WASHINGTON (AP) _ Rand Corp. researchers preparing a study for the National Geospatial Intelligence Agency found four federal government Web sites they believed might aid terrorists enough to warrant restricting
Monday, May 10th 2004, 6:13 am
By: News On 6
WASHINGTON (AP) _ Rand Corp. researchers preparing a study for the National Geospatial Intelligence Agency found four federal government Web sites they believed might aid terrorists enough to warrant restricting public access to them. All four have been restricted.
Here are the sites and reasons:
_Two databases maintained by the Transportation Department's Research and Special Programs Administration: the Office of Pipeline Safety's Pipeline Risk Management/Integrity Management Database and that office's National Pipeline Mapping System. The two databases are now protected by passwords so the researchers could not examine them directly and had to rely on descriptions of them. ``An extensive evaluation might change such a ranking'' of their risk, the researchers said.

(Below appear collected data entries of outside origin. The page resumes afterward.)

Q: What does r2SCAN meta-GGA give for UCo2Ge2 [C2/m]?
A: The resistivity times mean free path along worst axis is 41.1 ×10⁻¹⁶ Ω m².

Calculated properties

According to PET-OMAD-S (machine-learned potential), Au1 In1 Sn2 [P4mm] ((001) plane strained biaxially by +0.5%) has a volume of 23 Å³ per atom.

At the DFT-r2SCAN level, KBiZr2O6 [P4/mmm] shows a density of 6.210 g/cm³, a mean distance to the nearest neighbour of 2.224 Å, a lattice constant a of 4.125 Å, a lattice constant c of 8.275 Å and a mean distance from the Zr site to its 6 nearest neighbours of 2.077 Å.

According to PBE0@PBE, O4 S1 Zn2 [P2/c] has a calculated band gap of 4.3 eV.

At the DFT-PBEsol level, N3 Ta1 W2 [P-6m2] (uniaxially strained by +1% along [0001]) shows a mean transverse strain of -0.258 %.

At the PBEsol+D3(BJ) level, cuprite (Cu2O) shows a calculated smallest direct gap of 0.556 eV. In experiments on Cu2O (Pn-3m), the band gap is 2.0 eV (0 K).

At the PBE+U level, Ca4 O9 V2 [P63/m] shows a formation energy of -3.0 eV per atom.

According to DFT-PBE, C1 Hf4 N3 [C2/m] ((001) plane strained biaxially by -1.5%) (remark: doubtful) has an energy relative to the unstrained cell of 9.521 meV/atom.

At the DFT (LDA) level, beta-LiAl shows a density of states within about 0.2 eV of the Fermi level of 0.182 states/eV per atom and a mean Fermi velocity of 5.368 10⁵ m/s.

At the DFT-PBEsol level, ordered Mg0.25Zn0.75O [R3m] (uniaxially strained by -2% along [1-100]) shows a calculated smallest direct gap of 0.954 eV. As measured, Mg0.25Zn0.75O (alloy, wurtzite, P63mc) has a band gap of 3.8 eV (film, 300 K, optical absorption).

At the SevenNet-0 (machine-learned potential) level, Gd1 Sc1 Te2 [R-3m] shows a lowest optical phonon at the zone centre (negative if imaginary) of 77.37 cm⁻¹.

At the DFT-PBEsol level, K3 Na1 O6 Te2 [P-3] shows an electron effective mass of 1.17 electron masses.

According to DFT-PBEsol, Ba1 O6 Pb1 Zr2 [P4/mmm] (uniaxially strained by -1.5% along [110]) (remark: doubtful) has a hole mass (harmonic mean over directions) of 1.496 m_e.

According to DFT-PBE, stannite Cu2MnSnS4 (+1.5% [100] uniaxial strain, lateral dimensions fixed) has a calculated band gap of 0.0 eV. Experimentally, unstrained Cu2MnSnS4 (stannite, I-42m) has a band gap of 1.59 eV (direct).

At the DFT-PBEsol level, K2PtC2 [P-3m1] (+4.5% biaxial strain in the (11-20) plane) shows an energy relative to the unstrained cell of 48.31 meV/atom and a mean in-plane stress, positive in tension of 7.082 GPa.

According to PET-MAD-S 1.6 (machine-learned potential), Ge7 Si6 Sn1 [R3m] (uniaxially strained by +1% along [0001]) has an energy relative to the unstrained cell of 0.888 meV/atom and a uniaxial stress, positive in tension of 1.297 GPa.

According to DFT-PBEsol, SnCO4 [Cc] (+2% biaxial strain in the (001) plane, other dimensions held) has a calculated smallest direct gap of 2.512 eV.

{"formula": "monoclinic TeSe2", "sg": "C2", "case": "isolated sheet, 5 layers", "xc": "rVV10", "remark": "doubtful", "electron effective mass [electron masses]": 0.19}
{"formula": "monoclinic Na3Tl2Br5", "sg": "C2/m", "xc": "r²SCAN", "electron effective mass [electron masses]": 0.79}
{"formula": "monoclinic Y2LuScO6", "sg": "P2_1/c", "xc": "HSE03", "electron effective mass [electron masses]": 2.53}
{"formula": "beta-As2Te3", "case": "isolated sheet, 2 layers", "xc": "rVV10", "electron effective mass [electron masses]": 0.06}
{"formula": "monoclinic K4ThO4", "sg": "C2/m", "xc": "r²SCAN", "electron effective mass [electron masses]": 0.74}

_The Nuclear Regulatory Commission's Office of Nuclear Reactor Regulation Plant Information Books detailing U.S. nuclear facilities. It was withdrawn from the Internet after Sept. 11, 2001.
Researchers could neither view it nor find a copy on any Internet archive site, but found written descriptions that said it ``contained detailed information about nuclear facilities' internal workings, (so) we ranked it as having medium significance for targeting usefulness.''
The researchers could find only a few, harder-to-find alternatives for detailed technical data of the sort likely to have been on the site, including the private National Resources Defense Council, which publishes a book on nuclear weapons manufacturing with technical information on the internal workings of facilities.

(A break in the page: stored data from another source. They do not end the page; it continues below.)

Simulation summary

[HSE06+D3] tetragonal lead(IV) sulfide (P42/nmc, #137): volume = 25.5 Å³ per atom
[r²SCAN] (01-1) triclinic rubidium niobate surface: surface energy = 0.32 J/m²
[r²SCAN] (10-2) monoclinic Li4MgHg surface (P21/m, #11): work function = 3.10 eV
[r²SCAN] monoclinic Ti2CoSi2 (C2/m, #12): shear modulus = 100 GPa, Young's modulus = 249 GPa
[DD-r²SCANH] tetragonal MgAl2SiN4 (I-42m, #121): theoretical band gap = 5.51 eV
[r²SCAN] Zr6C5O (C2/m): bulk modulus = 228 GPa
[r²SCAN] triclinic Hf14ZrReO32 (P1, #1) (remark: the magnetic order is undecided): net magnetic moment = 0.02 μB per atom
[RPBE] (0001) rhombohedral Ba2NiIr surface (R3m, #160): adsorption energy of H by RPBE = -0.38 eV, adsorption energy of S by RPBE = -2.215 eV, adsorption energy of H less that of S by RPBE = 1.84 eV
[r²SCAN] orthorhombic Nb4SiTe4 (Pbam, #55): bulk modulus = 20 GPa
[r²SCAN+rVV10] orthorhombic CuGeAsS (Pca21, #29): bulk modulus = 79 GPa
[r²SCAN+rVV10] CdZr(AsO4)2 (C2/m): formation energy = -2.00 eV per atom
[the study of a defect (r²SCAN, against HSE06's band edges)] sillenite-type bismuth silicon oxide, In on the Si site (InSi): defect's formation energy in mid-gap, under the growth that favours it = 0.45 eV
[r²SCAN] Mn4FeGe3 (P-31m), (11-22) surface: work function = 4.32 eV
[r²SCAN] hexagonal Hf2V3Co (P63/mmc, #194): density = 10.19 g/cm³, energy above competing phases = 14 meV/atom, cohesive energy = 5.38 eV/atom, states at Fermi level = 0.72 per eV per atom
[r²SCAN] monoclinic Fe8Co2Ga (C2/m, #12): largest atomic moment = 2.84 μB, magnetisation = 2.25 T, size of the spin polarisation at Fermi level = 31 %, lead of parallel spins over the best other order = 78 meV per magnetic atom
[r²SCAN] cubic Cu7Be (Fm-3m, #225): volume = 11.1 Å³ per atom
[r²SCAN] orthorhombic Li2TaO3 (Immm, #71): net magnetic moment = 0.00 μB per atom
[an optimally tuned hybrid] monoclinic titanium oxysulfate (C2/c, #15): theoretical band gap = 4.86 eV
[r²SCAN] (100) cubic La4Ir6O19 surface (I23, #197): surface energy = 1.41 J/m²
[r²SCAN+rVV10] (010) orthorhombic NbWS4 surface (Pmmn, #59): work function = 6.12 eV
[r²SCAN] tetragonal GdNiIn5 (P4/mmm, #123): mean linear thermal expansion at 300 K in the full quasi-harmonic approximation by r2SCAN = 18.3 10⁻⁶/K, share of the positive part of the expansion at 300 K that modes with a negative Grüneisen parameter cancel, by r2SCAN = 0.00 %
[HSE06] rhombohedral Ca2Pt3O8 (R-3m, #166): theoretical least direct gap = 3.08 eV
[r²SCAN+rVV10] orthorhombic Cd3Te2S (Fdd2, #43): theoretical band gap = 1.08 eV
[r²SCAN] tetragonal Fe31Pd32Cu (I4/mmm, #139): largest atomic moment = 3.36 μB, magnetisation = 1.45 T, size of the spin polarisation at Fermi level = 52 %, lead of parallel spins over the best other order = 21 meV per magnetic atom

_The Interior Department's Bureau of Reclamation DataWeb online mapping Web site, which was withdrawn from public access after Sept. 11. The site had provided detailed technical information for community users near dams, including industry and universities, with records of the dams and their activities.

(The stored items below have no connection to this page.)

First-principles data

With DFT (LDA), we obtain for Cu3Au-type ScIr3 (remark: without LO-TO splitting) a highest optical phonon frequency at Γ of 268 cm⁻¹. Calculations on In2Ge2ScGaTe6 [C2] with r²SCAN+rVV10 yield a N(E) within ~0.4 eV of EF of 0.299 states/eV per atom. Calculations on monoclinic Ba2AuIn3 [Cm, #8] (at 4 GPa) with DFT (LDA) yield a N(E) within ~0.2 eV of EF of 0.698 states/eV per atom. With rev-vdW-DF2, we obtain for monoclinic La2Ag2O5 [C2/m, #12] a calculated E_gap of 0.00 eV. With DFT-PBEsol, we obtain for tetragonal Zr6WPt [I4/mmm, #139] (-2.4% uniaxial strain along [110]) a mean atomic volume of 19.8 Å^3/atom. Calculations on orthorhombic Zr4CN [Cmmm, #65] (+2% biaxial strain in the (010) plane, other dimensions held) with DFT-r2SCAN (remark: without LO-TO splitting) yield a highest optical phonon frequency at Γ of 564 cm⁻¹. Calculations on rhombohedral ordered Sc0.2In0.6Ga0.2N [R3m, #160] with DFT-HSE06 (remark: without LO-TO splitting) yield a highest optical phonon frequency at Γ of 685 cm⁻¹. With DFT-PBEsol, we obtain for trigonal PtPbPO6 [P312, #149] (on the lattice of PtPbAsO6) a N(E) within ~0.2 eV of EF of 0.729 states/eV per atom.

First-principles data

compound & space group & case & method & remark & work function [eV] & experiment \\
\hline
ZrTiSi2 & P21/m & (010) surface, 7.4 Å film & DFT-r2SCAN & - & 3.8 & - \\
Zr4AlPb (11-20) surface & P-6m2, #187 & 10.0 Å film & DFT-PBEsol & - & 4.2 & - \\
CoCuTe4 & P21/c & (001) surface, 6.3 Å film & vdW-DF & - & 4.7 & - \\
L12 LuGa3 (111) surface & - & 7.2 Å film & DFT (LDA) & - & 4.3 & - \\
SiGeS2Se2 & - & sheet & WC & doubtful: the k-mesh, or the interpolation on it, may be too coarse & 5.5 & - \\
SrNi2Ge2 (100) surface & I4/mmm, #139 & 6.3 Å film & DFT-PBEsol & - & 3.7 & - \\
1T'-molybdenum ditelluride & - & two-dimensional (2D) nanosheet, 3 layers & r²SCAN+rVV10 & - & 4.7 & MoTe2 (1T' (monoclinic), P21/m): work function = 4.5 eV (film, UPS) \\
TiZrPTe2 & - & neutral Te antisite on the P site (Te_P) in a sheet, 35-atom cell & DFT-PBE & doubtful & 5.0 & - \\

At the rev-vdW-DF2 level, the reaction CH3C(N)NC(CH2)CH2* → CH2C(CH2)N* + CH3CN* on Cu(111) (remark: not checked against measurements) shows a surface reaction energy ΔE, each adsorbate in its own cell of 1.04 eV.

At the rev-vdW-DF2 level, the surface reaction CH3CH2C* → CH3CHC* + H* on the Si-terminated PtSi(011) surface (axes b < a < c) (remark: not checked against measurements; the surface itself rearranges) shows a surface reaction energy ΔE, each adsorbate in its own cell of -0.20 eV.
| Compound | Symmetry | Case | Functional | Result |
|---|---|---|---|---|
| monoclinic CsVAs2O7 | C2 | under biaxial strain of +3% in the (010) plane | r²SCAN | d_max from V to its first coordination shell 2.145 Å; relative change in the (010) interplanar spacing -2.073 % |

The researchers looked specifically at the data that had been available for Grand Coulee Dam. The site had contained detailed engineering information on the dam the could potentially help choose a target and plan an attack. Most of the data was operational about internal features and functions.
Because the dam is a tourist attraction it was easy to find other federal, state and local government, private organization and even international and individual Web sites about the dam. These sources included the Army Corps of Engineers, the Federal Emergency Management Agency's Dam Safety Program, the Grand Coulee Chamber of Commerce, the Association of Dam Safety Officials, the U.S. and International Committee on Large Dams and the World Commission on Dams.
But ``most of the alternatives did not have as much or as specific detailed information'' about internal features and functions, the report said.
On the other hand, some of the most detailed information about internal features of the dam were found on a biking enthusiast's Web site that provided photographs from his visit to the dam and on the Web site of a Grand Coulee aficionado who provided pictures of internal features.